December 13, 2007
@ 06:08 PM

Has this ever happened to you?  You been asked to put together something quickly to demonstrate some functionality and it somehow has ended up in production?  I have, and for that reason, I believe there is no such thing as a prototype.

When I'm asked to see if something is possible, I, being a good pragmatic programmer, run off to implement a quick prototype.  Author David Thomas explains the idea of a prototype:

Prototypes by their nature are not designed to be long lasting code. Prototypes are designed to be thrown away. They're one-offs. It is inappropriate to over-engineer a prototype. A prototype is like a town in a western movie. It's all facade. There's nothing behind it. You cannot move in and raise a family in one of those houses.
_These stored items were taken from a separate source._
First-principles data

Task: estimate the HISS result for Heusler TiFe2Sn (+1.8% shear strain between [001] and [110]).
Answer: calculated Eg^dir 2.202 eV, E(ε) − E(0) 2.250 meV/atom and shearing stress 3.080 GPa

Task: estimate the DD-r²SCANH result for tetragonal Cs2K2Mg4SbAs3 (I4mm, tetragonal) (+1.5% biaxial strain in the (001) plane).
Answer: calculated Eg^dir 2.187 eV

Task: estimate the DFT-r2SCAN result for rhombohedral In2Al3As4Sb (R3m, rhombohedral).
Answer: calculated Eg^dir 0.804 eV

Q: What does DFT-HSE06 give for trigonal NaIrS2 (P3m1, trigonal)?
A: The calculated Eg^dir is 2.327 eV.

Q: What does DFT-r2SCAN give for MgCd2HgTe4 (Pm) (at 6 GPa)?
A: The calculated Eg^dir is 1.123 eV.

Q: What does DFT-HSE06 give for tetragonal Ge5Si (I-4m2, tetragonal) (+1.6% biaxial strain in the (001) plane)?
A: The calculated Eg^dir is 0.840 eV, the E(ε) − E(0) is 3.917 meV/atom and the direction-averaged in-plane stress σip (positive for tension) is 2.015 GPa.

Q: What does r²SCAN+D3(BJ) give for monoclinic AlTaO4 (C2/m, monoclinic) (on the lattice of GaTaO4)?
A: The calculated Eg^dir is 4.902 eV.

Task: estimate the DFT (LDA) result for trigonal ZrSSe (P3m1, trigonal) (at 3 GPa).
Answer: calculated Eg^dir 0.998 eV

crystal	symmetry	theory	result	measured
anticotunnite Li2O	-	DFT-r2SCAN	shear modulus of elasticity 50.4 GPa; elastic modulus 125 GPa	Li2O (Fm-3m): Young's modulus 140 GPa (ceramic)
RbKTe	P63/mmc	DFT-r2SCAN	V/N 40 Å³/atom	-
F3Sc	Pm-3m, No. 221	DFT-PBE	ΔHf -4.0 eV/atom	formation enthalpy -1629.2 kJ/mol (298 K)
Ag2F4MnO	P4/m, No. 83	r2SCAN+U	largest atomic magnetic moment 2.39 Bohr magnetons; saturation magnetization 0.00 T; ferromagnetic stabilization energy relative to the lowest competing magnetic order -95 meV per magnetic atom	-
C2EuN3Ta4	P6_3mc, No. 186	DFT-r2SCAN	shear modulus of elasticity 167 GPa; elastic modulus 418 GPa	-
In2Se4Sr	I422, No. 97	DFT-r2SCAN	net magnetic moment μ 0.0 μ_B/atom	-
C3CoN3Sr3	P6_3/m, No. 176	DFT-r2SCAN	ΔHf -0.7 eV/atom	-
CaO6Sr3Ti	R-3c, No. 167	DFT-r2SCAN	calculated bandgap energy 3.5 eV	-
B82 InNi2	-	DFT-r2SCAN	calculated density 9.45 g/cm^3; energy above the lowest-energy combination of other phases 138 meV/atom; cohesive energy 3.91 eV/atom; density of states at the Fermi energy 0.49 per eV per atom	-
Br2GeLu2	R-3m, No. 166	r2SCAN+rVV10	ΔHf -1.6 eV/atom	-
Ba4Fe3ZrO12	P4/mmm	DFT-r2SCAN	calculated density 6.42 g/cm^3; energy above the lowest-energy combination of other phases 61 meV/atom; cohesive energy 5.63 eV/atom; density of states at the Fermi energy 0.07 per eV per atom	-
AlLi5Si2	P-4m2, No. 115	DFT-PBE	V/N 14 Å³/atom	-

Calculated properties

Formula & Symmetry & Case & Functional & Result \\
\hline
tetragonal Pt2Ni2AgRu3 & I4mm & - & DFT-r2SCAN & DOS within ~0.2 eV of E_F 1.489 states/eV per atom \\
CuFeBi & P4/nmm & +1.6% uniaxial strain along [001] & DFT-HSE06 & DOS within ~0.2 eV of E_F 0.263 states/eV per atom; degree of spin polarisation around E_F 2.16 %; highest spin magnetic moment among all atomic sites 3.101 μ_B \\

chromium disulfide (I4̄2d), (110)-oriented surface, 5.4 Å film by GGA-PBE → EA 5.72 eV
Lu₃GaO₆ (R3̄) by HSE06 → computed largest energy gap near the Fermi level 5.634 eV, computed energy of the lowest unoccupied state relative to the highest occupied state 5.634 eV
Hf₂ZrSnS₈ (C2/m) by GGA-PBE → density 4.765 g/cc, average nearest-neighbour interatomic distance 2.566 angstrom, lattice parameter a 12.81 angstrom, unit-cell edge length b 7.347 angstrom, cell parameter along the c axis 7.462 angstrom, β (conventional cell) 125.2 °
Li2MgCd (Fm-3m), (110) surface, 11.8 Å film by GGA-PBE → surface formation energy 0.65 J/m2
TiNbAl₆ (C2/m), Zn incorporated on the Al sublattice (ZnAl) (next to 8 Al, 1 Nb and 3 Ti), 1 in 18 by GGA-PBEsol → DOS near E_F (about ±0.4 eV) 0.358 states/eV per atom
ordered Hf₀.₅Zr₀.₅O₂ (Pmmn), (010)-oriented surface, 5.4 Å film by HSE06@PBE → VBM depth below vacuum 5.83 eV
ZnSiAsBi (R3m) by vdW-DF-C09 → computed energy band gap 0.00 eV
ordered In₀.₅Ga₀.₅Se₀.₅Te₀.₅ (R3m), 2D sheet, 3 layers by HSE06 (remark: doubtful) → EA 4.29 eV
ordered Sn₀.₅Si₀.₂₅Ge₀.₂₅O₂ (Immm) by rVV10 → B_0 202 GPa
CoNiGeSi (Pmc21) by GGA-PBEsol → lattice parameter a 3.216 angstrom, unit-cell edge length b 5.822 angstrom, cell parameter along the c axis 5.234 angstrom, density 7.399 g/cc, average nearest-neighbour interatomic distance 2.283 angstrom, closest atom–atom distance 2.271 angstrom
Ge4SSeTe2 (Cm), (010) surface, 6.0 Å film by GGA-PBE → EA 4.12 eV
lanarkite (Pb₂SO₅), In incorporated on the Pb sublattice (InPb) (5-fold site), 25% In by mBJ → total magnetic moment per cell 1 μB, maximum site-projected spin moment 0.576 μB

If you've been around for any period of time in development, you've probably written something yourself, or at the very least seen something that has weaseled it's way to production that was never meant for production.

Believe it or not, the site below is in production. 

proto2

Currently the site performs limited, but somewhat crucial, functionality.  The administrative home page clearly leaves something to be desired.  However, I happen to know the developer who worked on this site and he explains that it was never intended to go live in it's current state.  Business rules/needs trump gold-plating, it's a concept that the business-brain part of me understand, but the developer/craftman.

Talking with another developer today, he recalled a system he put together as a consultant to demonstrate some piece of functionality.  Some time later another developer was putting a pretty UI on it, since it had made it's way to production.

I think somewhere deep inside of developers, we know that when asked to prototype something it may someday end up in production, whether we build it for production or not.  Developers are prideful, artistic creatures.  Our code is our craft!  We're also learnable.  I now tend to make prototype code something I would be proud of if I were to show it someone else.

Ultimately I think prototypes are a great tool, but there's a danger in the prototype going live, which from the definition above isn't sustainable.  Ultimately that's why I'm jaded a bit and say that a prototype is an imaginary thing, only production and soon to be production.